This is the 'outer' function:

sub doRestoreMode {
    if ($core_only == 1) {
        ScreenOut("John CORE build detected.\n The -max-run-time mode ONLY works for jumbo build of john.\n");
        exit 1;
    }
    `rm -f tst-*`;

    # grow the pw-new.dic file:
    my $cmd = "$JOHN_EXE -rules=appendNumNum --stdout --w=bitcoin_restart_rules_tst.dic > tst-pw-new.dic 2>/dev/null";
    $cmd = `$cmd`;
    doOneRestore("-w=tst-pw-new.dic", "bitcoin_restart_rules_tst.in", 2000, 20, "bitcoin", "");
    unlink("tst-pw-new.dic");

    # now test wordlist + rules.
    doOneRestore("-w=bitcoin_restart_rules_tst.dic", "bitcoin_restart_rules_tst.in", 2000, 20, "bitcoin", "-rules=appendNumNum");
    # now test wordlist + mask.
    doOneRestore("-w=bitcoin_restart_rules_tst.dic", "bitcoin_restart_rules_tst.in", 2000, 20, "bitcoin", "-mask=?w?d?d");
    # now test single mode.
    doOneRestore("", "bitcoin_restart_single_tst.in", 2000, 20, "bitcoin", "");
    # now test pure mode.
    doOneRestore("", "bitcoin_restart_rules_tst.in", 1000, 20, "bitcoin", "-mask=11111?d?d?d");
    doOneRestore("", "bitcoin_restart_rules_tst.in", 1000, 20, "bitcoin", "-mask=11112?d?d?d");
    # now test pure rexgen mode.
    doOneRestore("", "bitcoin_restart_rules_tst.in", 2000, 20, "bitcoin", "-rexgen=1111[1-2][0-9][0-9][0-9]");
    # now test wordlist + rexgen mode.
    doOneRestore("-w=bitcoin_restart_rules_tst.dic", "bitcoin_restart_rules_tst.in", 2000, 20, "bitcoin", "-rexgen=/0[0-9][0-9]");

    exit 0;
}

And here is the worker function that does each test.

sub doOneRestore {
    my ($dic, $hashes, $cnt, $runtime, $form, $exargs) = @_;

    ScreenOutSemi("\nRunning JTRTS in -restore mode (against a $cnt candidate $form input file $exargs)\n  ** NOTE: may take a couple minutes to run\n");
    my $cmd = "$JOHN_EXE -ses=tst- $pass_thru $exargs $dic $hashes -pot=tst-.pot -max-run=$runtime -form=$form 2>&1";
    ScreenOutV("Running 1st retore command, command line\n\n$cmd\n\n");
    my $results = `$cmd`;
    my $ret = $?;
    ScreenOutVV("Results of this run are: $results\n return code [".($ret>>8)."]\n\n");
    if ($verbosity > 2) { show_eta($results); }
    $cmd = "$JOHN_EXE -res=tst- 2>&1";
    while ( ($ret>>8) == 1) {
        ScreenOutV("Running continuing retore commands.  Cmd line: $cmd\n");
        $results = `$cmd`;
        $ret = $?;
        `stty echo >/dev/null 2>/dev/null`;
        ScreenOutVV("Results of this run are: $results\n return code [".($ret>>8)."]\n\n");
        if ($verbosity > 2) { show_eta($results); }
    }
    # now compute if we got them all.
    $results = `LC_ALL='C' sort tst-.pot | LC_ALL='C' uniq | LC_ALL='C' wc -l`;
    chomp $results;
    print ("Done with run.  Results (should be $cnt) : $results   ");
    cleanup();

    if ($results != $cnt) {
        print "FAIL!\n";
        exit 1;
    }
    if ($error_cnt+$error_cnt_pot+$ret_val_non_zero_cnt != 0) {
        print "Some error status.\n";
        exit 1;
    }
    print "PASS\n";
    `rm -f tst-*`;
}
magnumripper commented 9 years ago

s/retore/restore/g

jfoug commented 9 years ago

Damn nit picker ;) That was simply an easter-egg for -v mode, lol

magnumripper commented 9 years ago

wordlist and wordlist+rules passed just fine here.

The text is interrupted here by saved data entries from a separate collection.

Relaxed surfaces of Li2PtCl6 (R-3)

Miller indices refer to the conventional cell with roughly a = 6.3 Å, c = 16.8 Å. A slab's termination, or an adsorbate's site, needn't be the most stable one. Unless it was free, the lattice is the bulk crystal's, which may come from another functional.

A (0001) slab (18 Cl, 6 Li and 3 Pt atoms), relaxed in r2SCAN+rVV10:
27
Lattice="6.1075 0 0 -3.0538 5.2893 0 0 0 28.145" pbc="T T F"
Cl -0.964 1.887 6.969
Cl 1.901 3.511 6.969
Cl -0.938 5.18 6.969
Li 0 0 8.299
Li 3.054 1.763 8.346
Pt 0 3.526 8.321
Cl 0.933 1.87 9.673
Cl -1.901 3.546 9.673
Cl 0.968 5.162 9.673
Cl 2.079 0.129 12.722
Cl 4.956 1.736 12.722
Cl 2.126 3.424 12.722
Li 0 3.526 14.039
Li 0 0 14.106
Pt 3.054 1.763 14.073
Cl 3.981 0.102 15.423
Cl 1.151 1.791 15.423
Cl 4.029 3.397 15.423
Cl -0.933 1.656 18.472
Cl 2.086 3.653 18.472
Cl -1.153 5.269 18.472
Pt 0 0 19.825
Li 3.054 1.763 19.799
Li 0 3.526 19.846
Cl 4.206 0.015 21.176
Cl 0.964 1.639 21.176
Cl 3.991 3.635 21.176

A (10-17) slab (30 Cl, 10 Li and 5 Pt atoms), relaxed in r2SCAN+rVV10:
45
Lattice="6.1075 0 0 -3.0538 13.5668 0 0 0 26.7765" pbc="T T F"
Cl 4.142 2.009 7.05
Cl 1.234 3.574 7.6
Li 0.046 1.624 8.307
Cl 4.057 5.071 8.352
Pt 3.097 2.999 8.88
Cl 0.976 6.961 9.194
Cl 2.099 0.953 9.373
Li 0.033 4.668 9.602
Cl -1.889 8.439 9.887
Cl 4.959 2.483 10.186
Li 3.077 6.24 10.363
Cl 0.95 9.957 10.595
Cl 2.093 3.968 10.762
Pt 0.016 7.881 11.113
Cl -2.102 11.788 11.462
Cl -0.916 5.81 11.642
Li 3.062 9.487 11.86
Cl 1.143 13.247 12.169
Cl 1.918 7.323 12.341
Li 0.008 11.081 12.649
Cl 0.925 1.212 12.874
Cl -0.945 8.797 13.032
Pt 3.054 12.699 13.388
Cl 3.999 3.034 13.744
Cl 2.129 10.618 13.903
Li 3.046 0.75 14.128
Cl 1.135 4.508 14.436
Cl -1.143 12.15 14.608
Li -0.008 2.343 14.916
Cl 3.97 6.021 15.134
Cl 5.156 0.043 15.315
Pt 3.038 3.949 15.663
Cl 0.961 7.862 16.014
Cl 2.104 1.873 16.181
Li -0.024 5.59 16.413
Cl -1.905 9.347 16.591
Cl 4.943 3.391 16.889
Li 3.021 7.162 17.175
Cl 0.954 10.878 17.403
Cl 2.078 4.869 17.583
Pt -0.043 8.831 17.896
Cl -1.003 6.759 18.424
Li 3.008 10.206 18.47
Cl 1.82 8.256 19.176
Cl -1.088 9.821 19.727

A (01-15) slab (24 Cl, 8 Li and 4 Pt atoms), relaxed in r2SCAN+rVV10:
36
Lattice="6.1075 0 0 3.0538 10.462 0 0 0 26.7879" pbc="T T F"
Cl 5.089 6.779 7.032
Cl 1.859 5.271 7.832
Li 3.056 7.307 8.196
Cl 5.115 3.943 8.773
Pt 6.106 6.055 8.998
Cl 7.14 8.132 9.199
Cl 2.112 2.187 9.877
Li 3.052 4.525 9.994
Cl 4.245 6.795 10.195
Cl 4.958 0.799 10.798
Li 6.103 3.047 10.913
Cl 7.074 5.352 11.011
Cl 5.142 9.895 11.7
Pt 3.05 1.545 11.917
Cl 4.017 3.659 12.146
Cl 8.232 8.204 12.833
Li 6.11 0.075 12.923
Cl 1.148 2.303 13.034
Cl 4.959 6.799 13.754
Li 6.105 9.027 13.865
Cl 3.983 0.898 13.955
Cl 2.09 5.442 14.642
Pt 3.057 7.557 14.871
Cl 4.02 9.669 15.088
Cl 5.141 3.749 15.777
Li 6.112 6.055 15.875
Cl 7.257 8.302 15.99
Cl 1.863 2.307 16.593
Li 3.056 4.576 16.794
Cl 3.995 6.915 16.911
Cl 5.075 0.969 17.589
Pt 6.109 3.047 17.79
Cl 7.1 5.159 18.015
Li 3.052 1.795 18.592
Cl 4.248 3.831 18.956
Cl 1.019 2.323 19.756

A (10-14) slab (24 Cl, 8 Li and 4 Pt atoms), relaxed in r2SCAN+rVV10:
36
Lattice="6.1075 0 0 0 9.0264 0 0 0 28.234" pbc="T T F"
Cl 4.121 5.141 7.008
Cl 1.211 6.514 7.938
Li 0.029 4.446 8.127
Cl 2.079 3.527 8.983
Pt 3.075 5.632 9.03
Cl 4.034 7.77 9.048
Cl 4.936 4.8 10.161
Li 0.008 7.057 10.154
Cl 0.955 0.351 10.332
Cl 2.07 6.088 11.097
Li 3.06 8.382 11.301
Cl 4.193 1.586 11.369
Pt 6.103 0.764 12.423
Cl 0.922 2.907 12.435
Cl 5.181 7.646 12.419
Li 3.049 2.158 13.529
Cl 1.905 8.96 13.476
Cl 4.017 4.474 13.727
Cl 5.144 1.181 14.507
Li 0.005 3.497 14.705
Cl 1.149 5.722 14.758
Cl 2.132 2.749 15.799
Pt 3.058 4.891 15.811
Cl 3.981 7.035 15.815
Cl 4.968 4.069 16.865
Li 6.102 6.3 16.933
Cl 0.984 8.593 17.137
Cl 2.099 5.304 17.901
Cl 4.225 0.855 18.073
Li 3.045 7.625 18.08
Pt 6.086 0.023 19.204
Cl 5.127 6.911 19.186
Cl 0.974 2.128 19.251
Li 3.025 1.209 20.107
Cl 1.843 8.168 20.296
Cl 5.041 0.514 21.226

A (0001) slab (24 Cl, 8 Li and 4 Pt atoms), relaxed in r2SCAN+rVV10 with the first 12 atoms held:
36
Lattice="6.1075 0 0 -3.0538 5.2893 0 0 0 33.7789" pbc="T T F"
Li 0 3.526 14.039
Li 0 0 14.106
Pt 3.054 1.763 14.073
Cl 3.979 0.107 15.401
Cl 1.157 1.79 15.401
Cl 4.026 3.392 15.401
Cl -0.925 1.656 18.378
Cl 2.082 3.66 18.378
Cl -1.157 5.262 18.378
Pt 0 0 19.706
Li 3.054 1.763 19.673
Li 0 3.526 19.74
Cl -0.961 1.886 6.969
Cl 1.901 3.514 6.969
Cl -0.94 5.179 6.969
Li 0 0 8.303
Li 3.054 1.763 8.343
Pt 0 3.526 8.32
Cl 0.935 1.873 9.675
Cl -1.899 3.543 9.675
Cl 0.964 5.163 9.675
Cl 2.08 0.129 12.717
Cl 4.955 1.737 12.717
Cl 2.126 3.423 12.717
Cl 4.206 0.026 21.062
Cl 0.974 1.634 21.062
Cl 3.982 3.629 21.062
Cl -0.964 1.89 24.104
Cl 1.899 3.509 24.104
Cl -0.935 5.179 24.104
Li 0 0 25.436
Li 3.054 1.763 25.476
Pt 0 3.526 25.459
Cl 0.94 1.874 26.81
Cl -1.901 3.539 26.81
Cl 0.961 5.166 26.81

And hybrid mask failed. Will look into it. The fact we can separate the basewords from the digits should mean I can see pretty much in what way it fails.

magnumripper commented 9 years ago

Oh, but it deleted the pot file...

jfoug commented 9 years ago

I thopught that happened AFTER the exit. I will look.

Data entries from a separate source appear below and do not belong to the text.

Relaxed structures: TiTaAl4

In TiTaAl4, one Al atom in 16 (next to 8 Al and 4 Ti) was replaced by Ga, Cd or Sn. All runs used one cell of 24 atoms, in which the atoms and the lattice relaxed.

TiTaAl4 (I-4m2), relaxed in r2SCAN:
{"group": "I-4m2", "cell": {"a": 3.95, "c": 24.29}, "sites": [["Al", "4e", 0, 0, 0.2505], ["Al", "4e", 0, 0, 0.4123], ["Al", "4f", 0, 0.5, 0.5002], ["Al", "4f", 0, 0.5, 0.6644], ["Ta", "4e", 0, 0, 0.078], ["Ti", "4f", 0, 0.5, 0.1724]]}

TiTaAl4 (I-4m2), relaxed in PBEsol:
{"group": "I-4m2", "cell": {"a": 3.937, "c": 24.256}, "sites": [["Al", "4e", 0, 0, 0.0879], ["Al", "4e", 0, 0, 0.2494], ["Al", "4f", 0, 0.5, 0.0002], ["Al", "4f", 0, 0.5, 0.1644], ["Ta", "4e", 0, 0, 0.4219], ["Ti", "4f", 0, 0.5, 0.6724]]}

Ga substituting for Al (next to 8 Al and 4 Ti) in TiTaAl4 (I-4m2), 1 in 16, relaxed in r2SCAN:
24
Lattice="-3.9482 3.9443 0 -3.9483 -3.9444 0 1.9741 1.9722 12.156" pbc="T T T"
Al -5.923 0 0.003
Al -1.974 0 0.003
Ta -3.948 0 1.89
Ta 0 0 1.896
Al -1.974 -1.972 2.133
Al -1.974 1.972 2.134
Al -5.913 0 3.987
Al -1.984 0 3.987
Ti -3.948 -1.982 4.204
Ti -3.948 1.982 4.204
Al -1.974 -1.972 6.068
Al -3.948 0 6.091
Ga 0 0 6.096
Al -1.974 1.972 6.068
Ti -3.948 1.977 7.956
Ti 0 1.968 7.956
Al -1.986 0 8.167
Al -1.963 3.945 8.167
Al -3.948 0 10.027
Al 0 0 10.023
Ta -1.974 -1.972 10.258
Ta -1.974 1.972 10.257
Al -1.974 -0.001 12.149
Al -1.974 3.945 12.149

Ga substituting for Al (next to 8 Al and 4 Ti) in TiTaAl4 (I-4m2), 1 in 16, relaxed in PBEsol:
24
Lattice="-3.9346 3.93 0 -3.9347 -3.9301 0 1.9674 1.9651 12.1367" pbc="T T T"
Al -5.902 0 0.004
Al -1.967 0 0.004
Ta -3.935 0 1.891
Ta 0 0 1.898
Al -1.967 -1.965 2.136
Al -1.967 1.965 2.136
Al -5.893 0 3.984
Al -1.976 0 3.984
Ti -3.935 -1.975 4.198
Ti -3.935 1.975 4.198
Al -1.967 -1.965 6.057
Al -3.935 0 6.083
Ga 0 0 6.087
Al -1.967 1.965 6.056
Ti -3.934 1.97 7.941
Ti 0 1.96 7.941
Al -1.978 0 8.152
Al -1.957 3.93 8.152
Al -3.935 0 10.004
Al 0 0 10
Ta -1.967 -1.965 10.238
Ta -1.967 1.965 10.238
Al -1.967 -0.001 12.129
Al -1.968 3.931 12.129

Cd substituting for Al (next to 8 Al and 4 Ti) in TiTaAl4 (I-4m2), 1 in 16, relaxed in r2SCAN:
24
Lattice="-3.9512 3.9843 0 -3.951 -3.984 0 1.9755 1.992 12.2044" pbc="T T T"
Al -5.93 0.001 0.003
Al -1.972 -0.001 0.003
Ta -3.951 0 1.899
Ta 0 0 1.896
Al -1.975 -1.992 2.118
Al -1.976 1.992 2.117
Al -5.945 0 3.98
Al -1.957 0.001 3.98
Ti -3.95 -1.927 4.151
Ti -3.952 1.927 4.151
Al -1.975 -1.992 6.092
Al -3.951 0 6.106
Cd 0 0 6.118
Al -1.976 1.992 6.091
Ti -3.951 1.93 8.056
Ti 0 2.054 8.056
Al -1.972 0 8.223
Al -1.979 3.984 8.223
Al -3.951 0 10.102
Al 0 0 10.076
Ta -1.975 -1.992 10.305
Ta -1.976 1.992 10.307
Al -1.978 0.001 12.201
Al -1.973 3.983 12.201

Cd substituting for Al (next to 8 Al and 4 Ti) in TiTaAl4 (I-4m2), 1 in 16, relaxed in PBEsol:
24
Lattice="-3.9352 3.9702 0 -3.9348 -3.9699 0 1.9674 1.985 12.1827" pbc="T T T"
Al -5.906 0.002 0.004
Al -1.964 -0.002 0.004
Ta -3.935 0 1.902
Ta 0 0 1.896
Al -1.967 -1.985 2.123
Al -1.968 1.985 2.122
Al -5.926 0 3.978
Al -1.944 0.001 3.978
Ti -3.934 -1.918 4.145
Ti -3.936 1.919 4.145
Al -1.967 -1.985 6.079
Al -3.935 0 6.098
Cd 0 0 6.11
Al -1.968 1.985 6.078
Ti -3.935 1.921 8.04
Ti 0 2.049 8.04
Al -1.961 0 8.203
Al -1.975 3.97 8.203
Al -3.935 0 10.075
Al 0 0 10.051
Ta -1.967 -1.985 10.28
Ta -1.968 1.985 10.283
Al -1.97 0.001 12.178
Al -1.965 3.969 12.178

Sn substituting for Al (next to 8 Al and 4 Ti) in TiTaAl4 (I-4m2), 1 in 16, relaxed in r2SCAN:
24
Lattice="-3.9648 3.9797 0 -3.9649 -3.9798 0 1.9825 1.9899 12.2467" pbc="T T T"
Al -5.949 -0.001 0.002
Al -1.981 0.001 0.002
Ta -3.965 0 1.875
Ta 0 0 1.887
Al -1.982 -1.99 2.126
Al -1.982 1.99 2.125
Al -5.925 0 3.951
Al -2.005 0 3.951
Ti -3.966 -1.959 4.202
Ti -3.964 1.958 4.202
Al -1.982 -1.99 6.11
Al -3.965 0 6.137
Sn 0 0 6.146
Al -1.982 1.99 6.111
Ti -3.964 1.951 8.054
Ti -0.001 2.029 8.054
Al -2.016 -0.001 8.295
Al -1.949 3.98 8.295
Al -3.965 0 10.145
Al 0 0 10.11
Ta -1.982 -1.99 10.354
Ta -1.982 1.99 10.354
Al -1.982 -0.001 12.236
Al -1.983 3.981 12.236

Sn substituting for Al (next to 8 Al and 4 Ti) in TiTaAl4 (I-4m2), 1 in 16, relaxed in PBEsol:
24
Lattice="-3.9521 3.9666 0 -3.9522 -3.9667 0 1.9761 1.9834 12.2187" pbc="T T T"
Al -5.93 0 0.002
Al -1.974 0 0.002
Ta -3.952 0 1.874
Ta 0 0 1.886
Al -1.976 -1.983 2.125
Al -1.976 1.983 2.124
Al -5.907 0 3.944
Al -1.998 0 3.944
Ti -3.953 -1.953 4.193
Ti -3.951 1.952 4.193
Al -1.976 -1.983 6.095
Al -3.952 0 6.124
Sn 0 0 6.134
Al -1.976 1.983 6.096
Ti -3.951 1.944 8.035
Ti -0.001 2.023 8.035
Al -2.009 -0.001 8.275
Al -1.944 3.967 8.275
Al -3.952 0 10.118
Al 0 0 10.082
Ta -1.976 -1.983 10.326
Ta -1.976 1.983 10.326
Al -1.975 -0.001 12.208
Al -1.977 3.968 12.208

ahh, there is a call to 'cleanup' in there.

magnumripper commented 9 years ago

I'll run it manually with a -max-run that does it all in just one resume. Should be pretty clear then.

jfoug commented 9 years ago

-single mode seems to work. -pure mask seems to work. (only first 1000 checked so far, however).

jfoug commented 9 years ago

I will have to let you get rexgen working. I no longer spend time to get that boat anchor code working. I will check in what I have. I think it is ready to roll.

jfoug commented 9 years ago

Please see if rexgen is setup right. NOTE, you will have to comment out the mask test, to be able to continue the testing (or we could move that test to the end, knowing it fails).

bd0ac12

jfoug commented 9 years ago

b7a79ed puts mask+wordlist to the last test.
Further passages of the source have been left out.